Chan plays Wong Fei Hung, the son of a prosperous doctor (Ti Lung). While traveling, the ginseng they’re bring home accidentally gets switched with a jade stone of some cultural significance to the Chinese people. When British embassy officials — aided by unpatriotic Chinese — discover Wong Fei Hung has the stone, they figure the best way to get it back is to engage in a lot of hand-to-hand fighting. (The film is well more than half-over before anyone ever produces a gun.)

Aiding Wong Fei Hung is his stepmother (Anita Mui), a smart, strong woman who submits to the extremely patriarchal way of doing things while secretly outsmarting her husband every chance she gets.

The comedy that pervades the film is goofy and pleasant, if not terribly clever. The stepmother is actually very funny, and of course the fighting always has its amusing moments.

Ah, yes, the fighting. There should be more of it in the film — really, who cares about the plot? — but what there is, is incredible. It helps to know that Chan does all his own stunts, and that no camera trickery is involved. The man and his co-stars often seem to defy gravity and every other law of physics with their fast-paced battles. It truly is amazing to watch.

The title refers to an actual form of kung fu called “drunken boxing.” Chan’s character uses it, and it’s where the fighter acts like a drunk man, bobbing and weaving around as if disoriented, when in reality the effect is to confuse his opponent. In this guy’s case, he fights better when he actually IS drunk, but who doesn’t, you know?

The drunken fighting — both faked and actually inebriated — is often comical to watch, not to mention amazing.
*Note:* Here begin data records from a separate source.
compound & symmetry & system & functional & remark & result & measured \\
\hline
BaSr2Ti2SnO9 & P3m1 & - & DFT-PBEsol & - & calculated band gap 2.44 eV & - \\
rock-salt PbSe & Fm-3m & neutral Pb interstitial, 32-atom cell & HSEsol & - & total spin moment m_s of the cell 2 μB; max. atomic spin moment m_s 0.317 μB & - \\
Ta4C3 & R3m & neutral C vacancy defect (Vac_C) (site 1 of 3), 28-atom supercell & DFT-PBE & - & density of states within about 0.4 eV of the Fermi energy 0.411 states/eV per atom & - \\
hexagonal lutetium oxide (0001) surface & - & film thickness 17.3 Å & DFT-PBE & - & E_vac − E_CBM 2.67 eV & Lu2O3 (Ia-3): electron affinity = 2 eV \\
indium monosulfide & - & substitutional P impurity at the S site (P_S) in a sheet, dopant: P, 12.5% & DFT-HSE06 & doubtful & E_vac − E_CBM 5.76 eV & - \\
Zr4N4Cl3I & - & 2D sheet & DFT-PBEsol & doubtful & E_vac − E_CBM 4.78 eV & - \\
Ta2WS6 & Cm & 2D sheet, 1-layer slab & PBE+D3(BJ) & - & cleavage energy E_cl 0.57 J m-2 & - \\
Li4OI2 & I4/mmm & - & PBE+D3(BJ) & - & cell length a 4.032 Å; lattice parameter c 14.83 Å; density 4.100 g/cm³; average nearest-neighbor distance 2.194 Å; mean spacing of neighbouring layers 7.415 Å & - \\
zinc silicon nitride (11-20) surface & R-3m & film thickness 8.5 Å & PET-OMat-S (machine-learned potential) & - & surface energy σ 1.37 J m-2 & - \\
BaWO4 & I41/amd & (110) surface, 5.7 Å film & DFT-PBE & - & E_vac − E_CBM 1.99 eV & - \\
antimony selenide & - & substitutional I impurity at the Se site (I_Se) (site 1 of 3) in a sheet, dopant: I, 16.7% & WC & doubtful & work function Φ 4.31 eV & - \\
ZrV2CN2 (11-20) surface & P3m1 & film thickness 7.6 Å & DFT-r2SCAN & - & density of states within about 0.2 eV of the Fermi energy 0.441 states/eV per atom & - \\
rocksalt vanadium carbide & Fm-3m & substitutional P impurity at the C site (P_C), substituted fraction x = 1/16 & PW91 & - & density of states within about 0.4 eV of the Fermi energy 0.529 states/eV per atom & - \\
In2Ga2P3As & Cmm2 & - & DFT-r2SCAN & - & G_VRH 41.55 GPa; VRH Young's modulus 104.9 GPa; Poisson's ratio (Hill) 0.262; theoretical Vickers hardness (H_v, empirical model) 6.274 GPa; longitudinal wave speed c_L in a polycrystal 5.214 km/s; polycrystalline transverse sound velocity 2.961 km/s & - \\
Hf2Zr3NbN6 & P3m1 & Ta substituting for Nb, 1 in 4 & DFT-r2SCAN & doubtful: it includes the strain energy of another functional's geometry & ΔE_sub 0.05 eV & - \\
ZrTe2O8 & P-3m1 & - & DFT (LDA) & doubtful: it includes the strain energy of another functional's geometry & enthalpy of formation -1.56 eV atom⁻¹ & - \\
WTiO4 & Pmma & - & optB86b-vdW+U & - & density of states within about 0.4 eV of the Fermi energy 0.314 states/eV per atom & - \\
molybdenum phosphide & P3m1 & neutral Mo vacancy defect (Vac_Mo), biaxially strained by +1.2% in the (0001) plane, supercell of 36 atoms, phosphorus-rich & DFT-PBEsol & - & defect formation energy 0.97 eV & - \\
titanium dioxide-B (001) surface & - & film thickness 12.4 Å & DFT (LDA) & - & E_vac − E_VBM 7.22 eV & TiO2 (P42/mnm): ionisation energy = 7.36 eV (single crystal, (001) face, photoelectron spectroscopy) \\
Be2Cd2HgTe5 & R3m & - & PBE+D3(BJ) & doubtful: it includes the strain energy of another functional's geometry & enthalpy of formation -0.09 eV atom⁻¹ & - \\
CdI2-type hafnium disulfide & - & with +3% equibiaxial strain applied parallel to (0001) & DFT (LDA) & - & calculated width of the largest electronic gap close to E_F 0.895 eV; calculated energy of the lowest unoccupied state relative to the highest occupied state 0.895 eV & unstrained HfS2 (1T octahedral layered, P-3m1): band gap = 1.96 eV \\
Ge7C & P-3m1 & substitutional B impurity at the C site (B_C), dopant: B, 16.7% & GFN1-xTB (tight binding) & doubtful: this method may have relaxed the cell to another structure than the given one & density of states within about 0.4 eV of the Fermi energy 0.174 states/eV per atom & - \\
CaPbF4 & P21/m & (010) surface, 7.5 Å film & HSE06@PBE & - & E_vac − E_VBM 7.72 eV & - \\
calcium manganite (100) surface & Pnma & film thickness 10.6 Å & DFT (LDA) & not the ground state & E_vac − E_CBM 5.31 eV & - \\
fcc cobalt (001) surface & - & film thickness 15.6 Å & vdW-DF-cx & - & work function Φ 4.47 eV & Co (fcc, Fm-3m): work function = 5 eV \\
NaAgAu2F8 & I422 & - & DFT-PBEsol & - & polycrystalline transverse sound velocity 1.570 km/s; elastic-constant Debye temperature T_D 216.2 K & - \\
Sn2GeSi & R3m & - & PET-OMAD-S (machine-learned potential) & - & mean atomic volume 27.7 Å^3/atom & - \\
cesium hexafluorozirconate & P-3m1 & - & DFT-PBEsol & - & enthalpy of formation -3.44 eV atom⁻¹ & - \\
15R-SiC & R3m & - & DFT-PBE & - & cell length a 3.094 Å; lattice parameter c 37.97 Å & a = 3.07 Å (15R, 298 K) \\
NbSeSBr2 & C2/m & 2D sheet, 1-layer slab & HSE06@PBE & - & calculated band gap 2.03 eV & - \\
Ti12Al3InN4 & Im-3m & - & optB88-vdW & doubtful: it includes the strain energy of another functional's geometry & enthalpy of mixing ΔH_mix from the Pm-3m end members Ti3AlN and Ti3InN 1.317 meV atom⁻¹ & - \\
MoWS4 & P-6m2 & neutral Mo vacancy, 24-atom cell & PBE+D3(BJ) & doubtful: the moment doesn't fit the electron count, so bands are partly filled on this k-mesh & total spin moment m_s of the cell 1.812 μB; max. atomic spin moment m_s 0.191 μB & - \\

Someone may seem to stand at impossible angles, taking stances that would make any normal person fall over, yet remaining upright and beating the crap out of someone, too.

The film is not high art by any means, though it could be argued that the fight sequences are as magnificently choreographed as any MGM musical dance number or Hitchcock’s shower scene in “Psycho.” And while the plot does get in the way of what viewers are really after, there’s enough of the fun stuff to keep them interested.